» Instructions to follow:
Going by the telecoms news roundup, what percentage stake in Millicom Lao did Vimpelcom buy, and how much did it pay? Please answer in one sentence.

Suggestions have also surfaced regarding a possible merger of regional US carriers MetroPCS Communications and Leap Wireless International, which have both seen their low-end, unlimited, prepaid service plans copied by larger, national operators. Leap rejected an unsolicited offer from MetroPCS back in 2007. Metro confirmed this week that it, too, is moving to LTE, and expects to be launching services on kit supplied by Ericsson in the second half of next year.

One obstacle to major US consolidation noted by analysts, is the Obama administration. Full of crazy notions like free healthcare for those unable to afford to pay for it, the administration has signalled its intent to be stricter than its predecessor on large-scale M&A activities.

Meddling bureaucrats! Aussie carrier Telstra will no doubt be able to hold forth on the stresses and strains of government intervention, with Australian communications minister Stephen Conroy issuing a call for the multi-play operator to be dismantled. Conroy announced fundamental reforms to existing telecommunications regulations that would prevent Telstra from acquiring additional spectrum for advanced wireless broadband, unless it agrees to a functional separation plan. What Luca Brasi might have delivered as “an offer they can’t refuse”. (Mind you, we all know what happened to him.)

Unless Telstra can come up with a plan of its own to satisfy the G, it will be made to separate its business units from the mother ship, offer more favourable wholesale deals to its competitors, and take a long hard look at interests it has in the Foxtel pay TV network and a hybrid fibre coaxial cable network. Either that or Mr Conroy will end up sleeping with the fishes.

Not having his wings clipped this week was Boris Nemsic, the new CEO of Russian carrier Vimpelcom, who presided over the first expansion of his tenure with the announcement of a move into Laos. Vimplecom has dropped $66m on a 78 per cent stake in Millicom Lao which, under the brand name Tigo, provides service to 280,000 Laotians. The Government holds the remaining 22 per cent.

There are four carriers in Laos, where penetration is 27 per cent and the population is just under seven million. Tigo is the market’s third-ranked player and of interest to Vimpelcom as something of a gap-filler, given its properties in neighbouring Vietnam and Cambodia. Nemsic said the move fitted “perfectly with our strategy of building a solid Southeast Asian cluster”.

As one international relationship begins, so another one ends. NTT DoCoMo, the Japanese mobile pioneer that has always struggled to make good on its potential outside of its home market, has announced that it’s doing the off from Malaysia. And it’s familiar disappointment for DoCoMo, which is walking away from local 3G carrier U Mobile, selling its 16.5 per cent stake for $100m. This is the same amount it bought the stake for, so at least DoCoMo didn’t lose money on it. Unless you count missed interest.

The firm invested in the fledgling carrier two years ago, with Korea’s KTF but the Malaysian outfit has managed to amass just 170,000 users since it launched last summer, according to Informa Telecoms & Media’s WCIS. Penetration in the nation is over 100 per cent, meanwhile.

In other Japanese news, struggling handset vendors in the nation have decided to band together in a bid for survival. Casio, Hitachi and NEC announced merger plans early this week and three is clearly a crowd in branding terms, with the new outfit being christened NEC Casio Mobile Communications.

The name reflects the ownership stakes. When the new firm is inaugurated in April next year, NEC will hold 66 per cent, Casio 17.34 per cent and Hitachi 16.66 per cent. Later in 2010 plans call for the stakes to move to 70, 20 and 9.26 per cent respectively. The new entity will focus on developing WCDMA and LTE handsets based on the Linux operating platform and will likely continue servicing the firms’ existing collective customer base, which shows a heavy bias towards the Japanese market, as well as Verizon Wireless in the US and LG Telecom in South Korea.

» Data block:
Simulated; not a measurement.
{"formula": "CuAg9", "space_group": "Cmmm", "property": "optical response and colour of a metal", "method": {"name": "r²SCAN", "program": "dft", "known_error": "In our tests on 21 metals, its reflectance near 633 nm missed the measured one by 4 percentage points in the median, but by 19 to 28 in copper, TiN and AuAl₂, and in an earlier test by 38 in VN."}, "notes": ["The spectrum is that of independent particles, without local fields or spin–orbit coupling. The free electrons' damping isn't calculated, but taken as 0.1 eV. The transitions between bands are smeared by 0.1 eV, and their lifetimes, which would smooth peaks and dips, are left out.", "A reflectance is a flat surface's at normal incidence, and the colour is that of its mirror reflection in daylight. They and ε are means over polarisations. The film is free-standing and has that mean ε, and the sunlight is AM1.5G. The sphere is far smaller than the wavelength, and a value for a range is a mean over photon energy.", "r²SCAN puts the filled d bands of Ag too high, so any transitions from them begin too low, in a true metal by some tenths of an eV.", "The lowest plasmon is taken as the first energy at which ε₁ rises through zero with an ε₂ under 2, or under 5 if that zero is sharp. The strongest peak of energy loss can lie far higher."], "structure": {"cell": {"a": 4.068, "b": 20.311, "c": 4.054}, "sites": [["Cu", "2a", 0, 0, 0], ["Ag", "2c", 0.5, 0, 0.5], ["Ag", "4i", 0, 0.1986, 0], ["Ag", "4i", 0, 0.4043, 0], ["Ag", "4j", 0, 0.0957, 0.5], ["Ag", "4j", 0, 0.3015, 0.5]], "relaxed_in": "r²SCAN", "starting_structure": "a calculated one from the Open Quantum Materials Database"}, "values": {"unscreened_plasma_energy_of_free_electrons_eV": 8.91, "least_unscreened_plasma_energy_over_polarisations_eV": 8.83, "polarisation_of_plasmon_and_onset": "none, as they are those of the mean ε", "lowest_plasmon_eV": 7.16, "interband_onset_eV": null, "reflectance_percent": {"450 nm": 76, "550 nm": 92, "633 nm": 97, "650 nm": 97}, "permittivity_at_633_nm": {"ε1": -16, "ε2": 1.2}, "interband_ε2": {"0.5 eV": 6.1, "0.75 eV": 1.5, "1 eV": 0.6, "1.25 eV": 0.3, "1.5 eV": 0.17, "2 eV": 0.14, "3 eV": 1.6, "5 eV": 4.1}, "plasmonic_quality_−ε1/ε2_at_633_nm": 14, "colour_CIELAB": {"L*": 97, "a*": 0, "b*": 11, "C*": 11}, "sunlight_absorbed_by_an_opaque_piece_percent": 9, "daylight_through_a_10_nm_film_percent": 60, "width_of_hyperbolic_range_eV": 0.0, "absorption_of_a_small_sphere_in_water_um2_per_um3": {"400 to 700 nm": 50, "700 to 1350 nm": 0.38}, "mean_interband_ε2_from_800_to_2500_nm": 1.2}, "ground_state": {"method": "r²SCAN", "program": "dft", "energy_above_hull_meV_per_atom": 40, "magnetic_order": "none"}, "notes_on_the_results": {"notes": ["The free electrons' plasma energy is 8.91 eV (8.9 along a, 8.8 along b and 9.0 along c). The mean ε₁ first rises through zero at 3.42 eV, but with an ε₂ of 2.7 that is too damped to count as a plasmon. With such a loss a zero counts only if its width is under a fifth of its energy, and this one's width is 0.88 eV. The lowest zero that is sharp, or has little loss, is the plasmon at 7.16 eV. By axis, the lowest plasmons are: 7.16 eV (a zero at 3.41 eV is too damped) along a, none under 8 eV (a zero at 3.44 eV is too damped) along b and 7.17 eV (a zero at 3.41 eV is too damped) along c.", "Up to 8 eV, the mean ε₂ of the transitions between bands has a local peak of 5.6 at 4.0 eV. It is already over 1 at 0.3 eV, the lowest energy that is looked at, so no onset is given. But it falls under 1 higher up. Counting only energies below 5 eV, it stays there longest from 0.86 eV, and that stretch ends at 2.28 eV. A clear window, in which it stays under 1 just above the plasmon, is looked for only where the plasmon lies under 5 eV.", "Between 0.5 and 5 eV, a small sphere of it in water absorbs with its most prominent peak at 3.03 eV, where its cross-section for each volume is 176 μm² per μm³ and ε is −3.4 + 1.7i. The sphere's plasmon needs ε₁ near −3.5 and a small ε₂.", "The remaining notes are on the crystal's structure and ground state.", "Another structure of this formula, one from OQMD in space group P4/mmm, lies 10 meV per atom below the crystal."]}, "run_times": {"this_property": ["r²SCAN single point with independent-particle optics (10 atoms, 432 k-points, 216-point k-mesh for the optics, 150 bands, k·p interpolation between the k-points): 3.4 min on 4 vCPUs (Intel Xeon)."]}}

» Result:
Vimpelcom bought a 78 per cent stake in Millicom Lao for $66m.